Charges Dropped Against Woman Falsely Accused Of OCCC Hit-And-Run
OKLAHOMA CITY - Charges have officially been dropped against a woman falsely accused of a hit-and-run at an Oklahoma City Community College parking lot.
Brittani Dixon, 30, learned she was accused of the hit-and-run while filing for divorce in September 2018.
“My attorney called me and said, ‘Hey Brittani, guess what? Your case is about to be dismissed,” said Dixon. “I was happy, finally.”
OCCC Police responded to Parking Lot A South on May 21, 2018 on reports of a hit-and-run. Court documents revealed the front driver side bumper on a 1985 Volvo was detached with visible marks on it. There was also damage done to the passenger side.
The hit-and-run crash occurred at approximately 2:28 p.m. The suspect is seen walking out of the Financial Aid Office and to a vehicle. A white truck with a black stripe across the hood could be seen crashing into the victim’s vehicle.
After paying a $1,000 bond, Dixon learned campus police used security camera footage to track down a suspect in the May 2018 incident.
Dixon said the woman in the security camera footage is not her.
Video also shows an OCCC officer driving past the white truck as the crime was committed.
“I do believe that since I went to channel 9 news it helped a lot, because this cause would still be lingering,” said Dixon. “It would be an open case and I would still be waiting to see this video.”
The suspect responsible over a year later remains at-large.
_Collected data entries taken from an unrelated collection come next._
A fitted model's guesses for possibly hypothetical materials (not first-principles results).

When Mn2V7SnMo2Pd (space group I-42m) is calculated with ML-r²SCAN, the elastic stiffness constant C33 is 258 GPa.
We ran ML-r²SCAN on Ti3O (space group R-3c) and found that its elastic stiffness constant C33 is 293 GPa.
We ran ML-r²SCAN on Nb2PtZn3 (space group P63/mmc) and found that its elastic stiffness constant C33 is 304 GPa.
When MnTl(SO4)H (space group P-1) is calculated with ML-r²SCAN+U, the elastic stiffness constant C33 is 48 GPa.
We ran ML-r²SCAN on TbSmHfO5 (space group Fmmm) and found that its elastic stiffness constant C33 is 267 GPa.
We ran ML-r²SCAN on Pm3Al9Si6C2 (space group Pm) and found that its elastic stiffness constant C33 is 177 GPa.
When SrIn2(As2O7)2 (space group C2/c) is calculated with ML-r²SCAN, the elastic stiffness constant C33 is 102 GPa.
We ran ML-r²SCAN on Nb4GeN2Te (space group P-6m2) and found that its elastic stiffness constant C33 is 273 GPa.
We ran ML-r²SCAN+rVV10 on ErTiSb (space group I4/mmm) and found that its elastic stiffness constant C33 is 160 GPa.
When CoO(OH) (space group Pmn21) is calculated with ML-r²SCAN+U, the elastic stiffness constant C33 is 377 GPa.
We ran ML-r²SCAN on Tl2AuAl (space group P4/mmm) and found that its elastic stiffness constant C33 is 67 GPa.
We ran ML-r²SCAN on CuAs2S6 (space group C2/c) and found that its elastic stiffness constant C33 is 36 GPa.
We ran ML-r²SCAN on MnPd2Pt3 (space group P4/mmm) and found that its elastic stiffness constant C33 is 266 GPa.
We ran ML-r²SCAN on ordered CoIn0.2Al0.8 (space group P4/mmm) and found that its elastic stiffness constant C33 is 266 GPa.
We ran ML-r²SCAN+rVV10 and r²SCAN on Ge11S14 (space group Amm2) and found that its elastic stiffness constant C33 is 41 GPa.
When B2Mo4Pd2O15 (space group C2/c) is calculated with ML-r²SCAN, the elastic stiffness constant C33 is 143 GPa.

“I haven’t heard anything about who she is, I don't even know if they (police) are looking to find out who that woman is,” said Dixon. “I don't even know if they are pursuing any justice with him (hit and fun victim at all or if he even received from the damages, probably not.”
Attorney David Slane said this case is a perfect example why suspects are "innocent until proven guilty."
If you're falsely accused, details are everything.
“Take note, what are they claiming I did, are there any witnesses, can I prove I was somewhere else, is there any video?” said Slane. “Keep in mind most thing happens on video now days, the video in this case really helped her.”
After a year of fighting the claims, Dixon said she’s now seeking out legal options.